* _AIM OF THE TASK_
According to the text on the Boulder Creek facility, how long does the fixed-price power purchase agreement with BC Hydro last?

* _PAGE EXCERPT_
- Opening Delimiter -

Following construction delays due primarily to a wildfire in the summer of 2015, Karine Vachon of Innergex, which has a 66-per-cent stake in the project, said the company is "ecstatic" to see the facility up and running.

"Boulder Creek represents our 18th project that Innergex is involved with here in British Columbia," she said. "The combined investment of those 18 projects is approximately $2 billion, so it's a really significant investment for us here in the province."

The electricity produced at Boulder Creek is covered by a 40-year fixed-price power purchase agreement with BC Hydro. The role of independent power producers (IPP) has spurred controversy in B.C. and divided the province's two major political parties. The industry's supporters — Christy Clark's Liberals among them — say IPPs provide economic benefits to isolated rural and First Nation communities while expanding B.C.'s electrical grid. Its detractors believe IPPs lock the province into costly, long-term contracts at a time when other forms of clean power are becoming cheaper to produce.

British Columbia is expected to pay $58 billion for electricity from wind, run-of-river and other renewable power projects over the next 55 years, the province's single largest contractual obligation, making up more than half of the $102 billion it has said it would commit to pay for goods and services.

In a March interview with Business in Vancouver, NDP hydro critic Adrian Dix called it "a massive contractual obligation that previous to that was dramatically smaller."

The Boulder Creek facility, which is part of a larger Innergex project that also includes a run-of-river operation on the Upper Lillooet, drew some opposition in the approval phases for its impacts on grizzly bear habitat.

Innergex implemented a range of mitigating measures through its environmental assessment process, which included a $300,000 contribution to a five-year provincial study of the grizzly bear population in the Upper Lillooet drainage.

- Closing Delimiter -

* _DATASET SECTION_
- Opening Delimiter -

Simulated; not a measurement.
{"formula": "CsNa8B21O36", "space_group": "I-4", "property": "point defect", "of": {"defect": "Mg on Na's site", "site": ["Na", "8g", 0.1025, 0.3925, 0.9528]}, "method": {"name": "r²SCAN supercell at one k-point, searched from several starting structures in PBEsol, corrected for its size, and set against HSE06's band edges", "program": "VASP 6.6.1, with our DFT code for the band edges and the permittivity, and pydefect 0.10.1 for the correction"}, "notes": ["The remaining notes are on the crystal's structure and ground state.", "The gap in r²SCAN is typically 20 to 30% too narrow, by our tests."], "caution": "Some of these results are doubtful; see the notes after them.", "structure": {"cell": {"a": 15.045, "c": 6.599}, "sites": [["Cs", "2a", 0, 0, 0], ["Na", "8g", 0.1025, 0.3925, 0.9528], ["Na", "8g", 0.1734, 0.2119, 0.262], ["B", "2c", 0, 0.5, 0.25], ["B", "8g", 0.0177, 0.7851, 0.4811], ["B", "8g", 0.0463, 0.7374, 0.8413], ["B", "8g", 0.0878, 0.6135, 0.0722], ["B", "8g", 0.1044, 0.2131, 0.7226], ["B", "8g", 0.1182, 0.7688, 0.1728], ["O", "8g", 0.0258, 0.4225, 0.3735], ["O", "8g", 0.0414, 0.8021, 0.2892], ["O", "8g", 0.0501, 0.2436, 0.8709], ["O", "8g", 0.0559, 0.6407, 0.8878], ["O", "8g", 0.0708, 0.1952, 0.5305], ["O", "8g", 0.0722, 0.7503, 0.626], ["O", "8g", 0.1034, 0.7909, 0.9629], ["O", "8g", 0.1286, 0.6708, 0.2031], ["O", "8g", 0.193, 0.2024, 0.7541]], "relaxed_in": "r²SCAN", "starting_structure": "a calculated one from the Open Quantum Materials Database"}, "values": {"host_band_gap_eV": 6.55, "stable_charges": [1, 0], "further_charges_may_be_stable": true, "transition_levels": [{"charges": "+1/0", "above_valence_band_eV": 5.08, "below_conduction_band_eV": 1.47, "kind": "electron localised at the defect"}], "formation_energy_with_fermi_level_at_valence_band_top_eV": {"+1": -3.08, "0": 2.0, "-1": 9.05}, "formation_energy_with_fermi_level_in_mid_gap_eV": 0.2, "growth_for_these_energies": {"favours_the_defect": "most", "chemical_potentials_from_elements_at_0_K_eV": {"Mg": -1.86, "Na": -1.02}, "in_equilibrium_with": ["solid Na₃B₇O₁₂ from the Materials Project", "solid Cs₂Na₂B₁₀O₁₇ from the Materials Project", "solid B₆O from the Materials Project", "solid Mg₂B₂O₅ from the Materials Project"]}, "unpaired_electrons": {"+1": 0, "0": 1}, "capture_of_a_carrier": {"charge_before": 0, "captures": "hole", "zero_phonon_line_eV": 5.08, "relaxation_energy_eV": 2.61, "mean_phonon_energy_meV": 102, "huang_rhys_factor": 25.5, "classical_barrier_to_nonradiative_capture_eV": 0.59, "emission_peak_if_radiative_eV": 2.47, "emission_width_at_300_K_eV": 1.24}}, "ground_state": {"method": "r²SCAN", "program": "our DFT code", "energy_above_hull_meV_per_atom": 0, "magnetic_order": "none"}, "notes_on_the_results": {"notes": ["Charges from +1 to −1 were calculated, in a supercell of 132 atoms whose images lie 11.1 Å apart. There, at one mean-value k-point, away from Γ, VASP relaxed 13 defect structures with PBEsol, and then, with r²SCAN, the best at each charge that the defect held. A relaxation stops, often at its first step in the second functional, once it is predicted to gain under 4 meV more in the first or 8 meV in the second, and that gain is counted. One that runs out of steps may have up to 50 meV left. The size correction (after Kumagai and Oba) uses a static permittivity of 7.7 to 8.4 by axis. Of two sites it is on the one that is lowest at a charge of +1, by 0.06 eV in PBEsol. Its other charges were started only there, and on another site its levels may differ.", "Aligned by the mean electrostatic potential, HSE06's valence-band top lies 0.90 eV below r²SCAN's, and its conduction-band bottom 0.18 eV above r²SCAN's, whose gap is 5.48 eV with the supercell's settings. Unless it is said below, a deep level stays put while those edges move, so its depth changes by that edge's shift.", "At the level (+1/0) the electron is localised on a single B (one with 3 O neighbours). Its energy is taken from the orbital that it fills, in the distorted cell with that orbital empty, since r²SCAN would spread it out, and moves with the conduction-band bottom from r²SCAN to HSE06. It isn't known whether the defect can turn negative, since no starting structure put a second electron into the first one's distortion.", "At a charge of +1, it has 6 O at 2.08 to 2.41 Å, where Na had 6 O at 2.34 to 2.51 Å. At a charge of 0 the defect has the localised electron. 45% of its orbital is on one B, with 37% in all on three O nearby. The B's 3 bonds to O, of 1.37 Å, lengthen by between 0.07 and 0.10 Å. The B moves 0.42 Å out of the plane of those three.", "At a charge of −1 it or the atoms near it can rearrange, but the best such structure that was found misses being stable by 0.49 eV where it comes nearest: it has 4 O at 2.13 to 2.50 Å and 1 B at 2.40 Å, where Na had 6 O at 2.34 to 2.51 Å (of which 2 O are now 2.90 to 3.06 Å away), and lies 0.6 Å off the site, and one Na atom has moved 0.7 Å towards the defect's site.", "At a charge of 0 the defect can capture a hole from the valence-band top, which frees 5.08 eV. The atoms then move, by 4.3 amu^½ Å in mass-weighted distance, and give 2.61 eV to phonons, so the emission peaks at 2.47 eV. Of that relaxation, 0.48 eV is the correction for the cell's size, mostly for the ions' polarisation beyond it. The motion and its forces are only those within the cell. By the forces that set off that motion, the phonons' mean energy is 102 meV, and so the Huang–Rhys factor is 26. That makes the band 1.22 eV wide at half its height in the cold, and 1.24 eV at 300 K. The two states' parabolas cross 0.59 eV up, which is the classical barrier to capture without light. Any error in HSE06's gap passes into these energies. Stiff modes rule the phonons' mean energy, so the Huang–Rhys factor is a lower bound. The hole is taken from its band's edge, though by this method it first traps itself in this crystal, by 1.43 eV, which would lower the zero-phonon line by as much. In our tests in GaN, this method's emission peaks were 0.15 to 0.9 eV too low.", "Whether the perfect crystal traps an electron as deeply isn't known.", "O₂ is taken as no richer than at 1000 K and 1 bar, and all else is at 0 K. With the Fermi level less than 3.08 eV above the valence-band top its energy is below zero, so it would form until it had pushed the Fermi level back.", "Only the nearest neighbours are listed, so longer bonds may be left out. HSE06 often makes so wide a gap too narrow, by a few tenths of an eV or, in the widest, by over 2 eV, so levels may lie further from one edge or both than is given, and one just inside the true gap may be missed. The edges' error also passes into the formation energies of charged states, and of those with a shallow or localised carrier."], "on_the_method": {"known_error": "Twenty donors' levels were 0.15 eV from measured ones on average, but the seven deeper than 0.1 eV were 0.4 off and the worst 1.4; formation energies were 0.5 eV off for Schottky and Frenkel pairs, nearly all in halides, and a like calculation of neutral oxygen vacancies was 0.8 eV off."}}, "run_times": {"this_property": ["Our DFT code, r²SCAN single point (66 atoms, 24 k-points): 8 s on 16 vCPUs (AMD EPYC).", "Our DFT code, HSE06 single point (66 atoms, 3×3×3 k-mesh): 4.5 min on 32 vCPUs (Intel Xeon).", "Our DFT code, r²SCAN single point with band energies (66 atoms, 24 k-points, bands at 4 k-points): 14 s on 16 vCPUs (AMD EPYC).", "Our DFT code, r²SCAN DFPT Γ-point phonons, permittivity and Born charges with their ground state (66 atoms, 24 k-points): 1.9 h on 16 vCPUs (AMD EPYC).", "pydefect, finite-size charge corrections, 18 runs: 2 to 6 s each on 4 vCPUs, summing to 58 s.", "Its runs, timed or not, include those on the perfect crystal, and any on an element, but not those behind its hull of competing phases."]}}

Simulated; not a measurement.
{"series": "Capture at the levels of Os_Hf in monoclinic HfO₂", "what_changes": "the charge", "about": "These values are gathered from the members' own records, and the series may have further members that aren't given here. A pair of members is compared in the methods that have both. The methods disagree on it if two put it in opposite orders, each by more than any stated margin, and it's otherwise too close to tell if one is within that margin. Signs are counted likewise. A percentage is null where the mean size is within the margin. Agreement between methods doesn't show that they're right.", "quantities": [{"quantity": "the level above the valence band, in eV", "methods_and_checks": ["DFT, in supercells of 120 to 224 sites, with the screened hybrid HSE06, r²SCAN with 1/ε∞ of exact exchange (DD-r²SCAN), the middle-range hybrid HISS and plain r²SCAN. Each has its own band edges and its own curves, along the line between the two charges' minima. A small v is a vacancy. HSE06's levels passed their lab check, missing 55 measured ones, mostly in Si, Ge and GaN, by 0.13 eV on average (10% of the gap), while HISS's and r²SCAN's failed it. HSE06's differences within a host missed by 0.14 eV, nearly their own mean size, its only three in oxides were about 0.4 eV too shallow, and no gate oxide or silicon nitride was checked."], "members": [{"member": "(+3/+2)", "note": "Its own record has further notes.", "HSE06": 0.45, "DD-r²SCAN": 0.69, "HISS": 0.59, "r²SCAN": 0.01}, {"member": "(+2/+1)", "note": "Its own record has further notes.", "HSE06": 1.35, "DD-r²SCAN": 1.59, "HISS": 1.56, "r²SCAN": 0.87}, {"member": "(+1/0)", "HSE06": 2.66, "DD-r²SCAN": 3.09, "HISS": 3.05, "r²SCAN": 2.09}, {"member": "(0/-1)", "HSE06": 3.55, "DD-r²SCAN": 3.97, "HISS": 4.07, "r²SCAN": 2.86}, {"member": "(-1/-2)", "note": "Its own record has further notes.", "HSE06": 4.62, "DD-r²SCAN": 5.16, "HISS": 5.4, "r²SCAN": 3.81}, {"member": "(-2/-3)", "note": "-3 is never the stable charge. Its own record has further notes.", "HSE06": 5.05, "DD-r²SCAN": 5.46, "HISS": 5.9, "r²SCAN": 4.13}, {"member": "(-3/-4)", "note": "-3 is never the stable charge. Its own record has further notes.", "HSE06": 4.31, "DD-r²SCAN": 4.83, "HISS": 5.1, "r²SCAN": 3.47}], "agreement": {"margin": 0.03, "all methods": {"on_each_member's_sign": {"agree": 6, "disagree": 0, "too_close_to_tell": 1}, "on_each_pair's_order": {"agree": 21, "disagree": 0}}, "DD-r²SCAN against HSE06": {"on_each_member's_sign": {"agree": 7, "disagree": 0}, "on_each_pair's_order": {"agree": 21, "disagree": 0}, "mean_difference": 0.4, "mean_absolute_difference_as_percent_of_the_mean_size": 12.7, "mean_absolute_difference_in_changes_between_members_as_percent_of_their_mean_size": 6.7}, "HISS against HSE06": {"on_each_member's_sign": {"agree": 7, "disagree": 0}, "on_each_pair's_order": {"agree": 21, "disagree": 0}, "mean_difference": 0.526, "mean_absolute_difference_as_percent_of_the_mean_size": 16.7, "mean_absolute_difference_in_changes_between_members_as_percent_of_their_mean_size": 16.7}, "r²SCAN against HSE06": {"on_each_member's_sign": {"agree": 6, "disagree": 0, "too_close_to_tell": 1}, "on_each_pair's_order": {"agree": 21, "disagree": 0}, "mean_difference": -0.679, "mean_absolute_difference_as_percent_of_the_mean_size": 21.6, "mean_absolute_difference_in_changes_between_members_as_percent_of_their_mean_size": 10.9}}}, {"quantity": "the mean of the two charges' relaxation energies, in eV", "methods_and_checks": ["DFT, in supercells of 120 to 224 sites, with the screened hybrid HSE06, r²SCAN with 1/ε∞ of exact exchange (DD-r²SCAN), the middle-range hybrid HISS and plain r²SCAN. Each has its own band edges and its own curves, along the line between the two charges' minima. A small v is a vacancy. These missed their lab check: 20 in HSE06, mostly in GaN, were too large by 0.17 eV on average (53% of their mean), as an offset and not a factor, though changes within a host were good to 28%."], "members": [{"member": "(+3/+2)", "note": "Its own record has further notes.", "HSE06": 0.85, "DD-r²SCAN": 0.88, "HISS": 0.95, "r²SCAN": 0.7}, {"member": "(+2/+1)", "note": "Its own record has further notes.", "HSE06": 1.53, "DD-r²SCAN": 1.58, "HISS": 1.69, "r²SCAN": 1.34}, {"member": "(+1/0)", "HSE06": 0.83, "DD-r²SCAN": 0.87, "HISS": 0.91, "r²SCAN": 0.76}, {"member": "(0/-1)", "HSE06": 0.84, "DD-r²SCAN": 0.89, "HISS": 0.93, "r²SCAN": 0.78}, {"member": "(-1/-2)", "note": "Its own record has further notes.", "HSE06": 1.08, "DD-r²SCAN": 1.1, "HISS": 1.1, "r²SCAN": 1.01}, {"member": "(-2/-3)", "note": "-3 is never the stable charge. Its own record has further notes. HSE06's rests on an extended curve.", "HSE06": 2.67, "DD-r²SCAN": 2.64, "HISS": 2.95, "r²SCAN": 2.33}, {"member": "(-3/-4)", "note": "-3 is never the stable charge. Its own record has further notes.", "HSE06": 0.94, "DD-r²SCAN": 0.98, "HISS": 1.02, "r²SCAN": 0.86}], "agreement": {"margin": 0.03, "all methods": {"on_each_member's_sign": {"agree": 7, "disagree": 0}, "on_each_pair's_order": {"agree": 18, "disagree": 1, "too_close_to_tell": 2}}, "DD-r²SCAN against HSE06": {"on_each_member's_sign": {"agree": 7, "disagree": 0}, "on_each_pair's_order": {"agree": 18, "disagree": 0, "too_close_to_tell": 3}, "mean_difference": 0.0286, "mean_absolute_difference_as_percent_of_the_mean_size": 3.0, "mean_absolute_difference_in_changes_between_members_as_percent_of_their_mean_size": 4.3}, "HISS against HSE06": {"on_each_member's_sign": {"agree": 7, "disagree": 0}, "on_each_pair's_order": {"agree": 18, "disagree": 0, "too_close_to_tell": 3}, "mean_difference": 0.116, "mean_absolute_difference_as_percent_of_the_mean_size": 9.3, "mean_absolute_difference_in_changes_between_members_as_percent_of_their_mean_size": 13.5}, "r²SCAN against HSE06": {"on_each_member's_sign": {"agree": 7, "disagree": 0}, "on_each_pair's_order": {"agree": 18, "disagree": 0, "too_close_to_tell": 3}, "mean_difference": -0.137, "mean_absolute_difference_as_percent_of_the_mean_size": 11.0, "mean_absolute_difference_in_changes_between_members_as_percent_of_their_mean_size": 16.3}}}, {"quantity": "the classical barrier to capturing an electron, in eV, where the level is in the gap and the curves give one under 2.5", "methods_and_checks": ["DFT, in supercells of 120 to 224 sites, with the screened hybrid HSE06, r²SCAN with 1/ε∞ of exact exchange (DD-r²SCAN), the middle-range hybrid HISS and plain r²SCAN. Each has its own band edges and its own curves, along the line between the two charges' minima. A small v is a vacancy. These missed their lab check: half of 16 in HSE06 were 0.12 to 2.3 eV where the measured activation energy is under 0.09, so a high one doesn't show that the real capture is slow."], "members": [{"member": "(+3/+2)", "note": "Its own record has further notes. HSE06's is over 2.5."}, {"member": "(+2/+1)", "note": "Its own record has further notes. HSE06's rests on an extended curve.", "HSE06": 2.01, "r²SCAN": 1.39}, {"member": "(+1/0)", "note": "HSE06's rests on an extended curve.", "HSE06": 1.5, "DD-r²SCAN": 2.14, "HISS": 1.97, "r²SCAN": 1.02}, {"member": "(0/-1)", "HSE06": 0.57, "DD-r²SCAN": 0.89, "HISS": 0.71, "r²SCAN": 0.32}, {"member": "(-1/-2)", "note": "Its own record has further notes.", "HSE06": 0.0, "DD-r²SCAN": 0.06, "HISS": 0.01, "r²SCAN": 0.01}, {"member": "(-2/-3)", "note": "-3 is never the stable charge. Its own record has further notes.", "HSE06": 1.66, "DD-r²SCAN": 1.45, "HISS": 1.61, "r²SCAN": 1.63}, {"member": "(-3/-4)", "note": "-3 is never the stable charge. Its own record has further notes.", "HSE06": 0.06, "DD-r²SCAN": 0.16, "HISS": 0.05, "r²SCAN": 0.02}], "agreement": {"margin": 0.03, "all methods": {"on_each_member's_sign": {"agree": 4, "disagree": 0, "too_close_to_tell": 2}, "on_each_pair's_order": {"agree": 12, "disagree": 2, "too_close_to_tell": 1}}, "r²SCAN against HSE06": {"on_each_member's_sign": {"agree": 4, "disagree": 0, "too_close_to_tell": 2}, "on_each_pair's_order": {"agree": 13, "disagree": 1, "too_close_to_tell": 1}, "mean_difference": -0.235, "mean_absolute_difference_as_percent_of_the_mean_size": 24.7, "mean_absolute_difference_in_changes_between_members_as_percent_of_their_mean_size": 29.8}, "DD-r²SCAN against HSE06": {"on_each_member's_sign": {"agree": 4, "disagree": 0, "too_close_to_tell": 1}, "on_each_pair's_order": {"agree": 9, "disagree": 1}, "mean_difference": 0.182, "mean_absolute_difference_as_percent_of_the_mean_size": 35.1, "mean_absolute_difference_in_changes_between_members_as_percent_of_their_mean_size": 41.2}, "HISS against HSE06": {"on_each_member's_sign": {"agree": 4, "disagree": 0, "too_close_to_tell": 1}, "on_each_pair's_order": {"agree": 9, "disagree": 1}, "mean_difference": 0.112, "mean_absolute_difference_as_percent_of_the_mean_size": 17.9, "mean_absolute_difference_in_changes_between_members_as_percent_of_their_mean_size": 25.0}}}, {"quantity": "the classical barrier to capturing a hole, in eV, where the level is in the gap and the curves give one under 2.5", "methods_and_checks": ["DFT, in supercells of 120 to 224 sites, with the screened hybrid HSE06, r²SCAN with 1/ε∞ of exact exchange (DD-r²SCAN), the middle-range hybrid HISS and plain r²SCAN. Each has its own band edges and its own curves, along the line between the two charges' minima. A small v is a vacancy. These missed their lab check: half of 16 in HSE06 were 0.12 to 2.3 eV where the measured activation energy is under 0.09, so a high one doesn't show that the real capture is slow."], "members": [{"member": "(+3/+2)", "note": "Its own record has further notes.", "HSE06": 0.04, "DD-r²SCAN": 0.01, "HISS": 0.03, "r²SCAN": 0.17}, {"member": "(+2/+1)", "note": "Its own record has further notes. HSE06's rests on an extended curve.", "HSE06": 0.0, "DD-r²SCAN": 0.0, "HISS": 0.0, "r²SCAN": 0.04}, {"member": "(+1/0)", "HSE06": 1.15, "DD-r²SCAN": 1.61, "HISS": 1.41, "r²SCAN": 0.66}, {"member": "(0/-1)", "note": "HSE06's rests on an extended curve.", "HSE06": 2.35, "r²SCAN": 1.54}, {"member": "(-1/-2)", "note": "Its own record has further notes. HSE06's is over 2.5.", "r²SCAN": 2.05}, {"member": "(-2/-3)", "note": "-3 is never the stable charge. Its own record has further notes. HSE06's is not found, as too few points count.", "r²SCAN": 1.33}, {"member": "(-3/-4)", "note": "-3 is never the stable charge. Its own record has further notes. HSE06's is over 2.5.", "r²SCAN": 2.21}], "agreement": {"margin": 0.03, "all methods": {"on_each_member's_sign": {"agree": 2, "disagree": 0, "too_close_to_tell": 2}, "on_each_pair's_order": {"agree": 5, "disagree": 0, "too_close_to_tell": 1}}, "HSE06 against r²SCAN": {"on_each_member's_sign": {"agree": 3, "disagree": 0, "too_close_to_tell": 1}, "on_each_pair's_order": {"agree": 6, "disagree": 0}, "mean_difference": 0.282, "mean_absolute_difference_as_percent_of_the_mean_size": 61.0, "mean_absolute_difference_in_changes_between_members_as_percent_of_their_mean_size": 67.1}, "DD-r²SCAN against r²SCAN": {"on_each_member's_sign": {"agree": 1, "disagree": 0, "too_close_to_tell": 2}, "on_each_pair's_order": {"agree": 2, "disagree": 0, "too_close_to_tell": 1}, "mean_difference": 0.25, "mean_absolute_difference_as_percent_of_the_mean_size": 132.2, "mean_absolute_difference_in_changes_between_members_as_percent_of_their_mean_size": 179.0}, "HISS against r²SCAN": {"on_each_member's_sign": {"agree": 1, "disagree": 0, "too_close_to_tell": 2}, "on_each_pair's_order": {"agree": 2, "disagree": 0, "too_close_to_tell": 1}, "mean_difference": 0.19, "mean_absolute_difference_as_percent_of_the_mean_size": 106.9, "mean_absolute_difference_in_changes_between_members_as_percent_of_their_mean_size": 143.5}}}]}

- Closing Delimiter -

* _ANSWER BOX_
40 years